An Indigenous Healing Centre for Vancouver Island will be built by the Tsow-Tun Le Lum Society in the Cowichan Valley.

Tsow Tun Le Lum Healing Centre has been located on land leased from the Snaw-Naw-As First Nation, near Nanaimo, since July of 1986.

The new healing centre will have 16-rooms and 32 beds, reducing the number of beds in each room to two.

The current centre has 10 rooms with more beds in each room.

Executive Director Nola Jeffrey says the need to treat the underlying trauma that causes substance abuse and violence is as great as ever, especially since the news of 215 children buried in unmarked graves at a residential school in Kamloops.

Jeffrey says schools are a place where you go to learn, where they tap into your creativity, your intelligence, to lift you up and support you, and to help you to grow to be an amazing human being, and “those places did not do that.”
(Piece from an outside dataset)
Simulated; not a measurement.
{"formula": "Rb3Cu2Cl7", "space_group": "Ccce", "property": "Bader charges", "method": {"name": "r²SCAN+U+rVV10 (U = 3 eV on Cu), with Bader's analysis of the density", "program": "our DFT code", "known_error": "In our tests on over 100 crystals, our DFT code's and VASP's mean charges of an element differed by 0.01 e in the median, and by about 0.3 e at most, in perchlorates, where our DFT code's match a calculation with all the electrons."}, "notes": ["Sites are numbered by element in the order of the structure's list, and are given only where an element's atoms differ by 0.05 e or more.", "A Bader charge is not an oxidation state: in a salt it's usually smaller, and in an alloy it also counts how the atoms share the space.", "Our own script averages the atoms' charges, and gives any maximum of the density on a bond between two like atoms of a non-metal or metalloid to those atoms.", "The remaining notes are on the crystal's structure and ground state.", "In our tests on five chlorides and bromides, the gap in r²SCAN with a U was up to 1.5 eV too narrow.", "r²SCAN+U+rVV10 can choose the wrong magnetic order, or give one to a crystal that really has none."], "structure": {"origin_choice": 2, "cell": {"a": 7.083, "b": 24.897, "c": 7.083}, "sites": [["Rb", "4a", 0, 0.25, 0.25], ["Rb", "8f", 0, 0.0705, 0.25], ["Cu", "8f", 0, 0.6539, 0.25], ["Cl", "4b", 0, 0.25, 0.75], ["Cl", "8f", 0, 0.56, 0.25], ["Cl", "16i", 0.2243, 0.1569, 0.5257]], "relaxed_in": "r²SCAN+U+rVV10 (U = 3 eV on Cu)", "starting_structure": "a measured one from the Crystallography Open Database"}, "values": {"mean_charges_e": {"Rb": 0.87, "Cu": 0.99, "Cl": -0.66}, "charges_of_unlike_sites_e": {"Cl1": -0.6, "Cl2": -0.7, "Cl3": -0.65}, "mean_basin_volumes_Å3": {"Rb": 27.1, "Cu": 10.8, "Cl": 29.1}}, "ground_state": {"method": "r²SCAN+U+rVV10", "program": "our DFT code", "energy_above_hull_meV_per_atom": 0, "magnetic_order": "antiferromagnetic"}, "run_times": {"this_property": ["Our DFT code, r²SCAN+U+rVV10 single point with Bader charges (24 atoms, 64 k-points, spin-polarised): 94 s on 16 vCPUs (AMD EPYC)."]}}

They originally offered treatment programs to deal with substance abuse, but Jeffrey says they began to realize they needed to focus on treating the underlying trauma that leads to substance abuse and violence.

“Around 1998, we started our first trauma-specific program for residential school survivors.”

The programs they offer are grounded in Indigenous culture and tradition.

The society says its 50-year lease for the property south of Duncan near Koksilah Road was signed on March 1 with landowner, Jason Campbell.

Jeffrey says they are grateful to be relocating on Indigenous Cowichan land “so we can continue helping our people.”

Trees cut from the land will be used in the construction and décor of the new building.

Architect and Project Manager, Paul Blaser of RBM Architecture says the trees “hold good energy and have been here for the last century,” and says it’s appropriate to use them and keep them.

Some of the funding for the project is being provided by the First Nations Health Authority, but the Tsow-Tun Le Lum Society has also started a Go Fund Me campaign to raise five-Million dollars.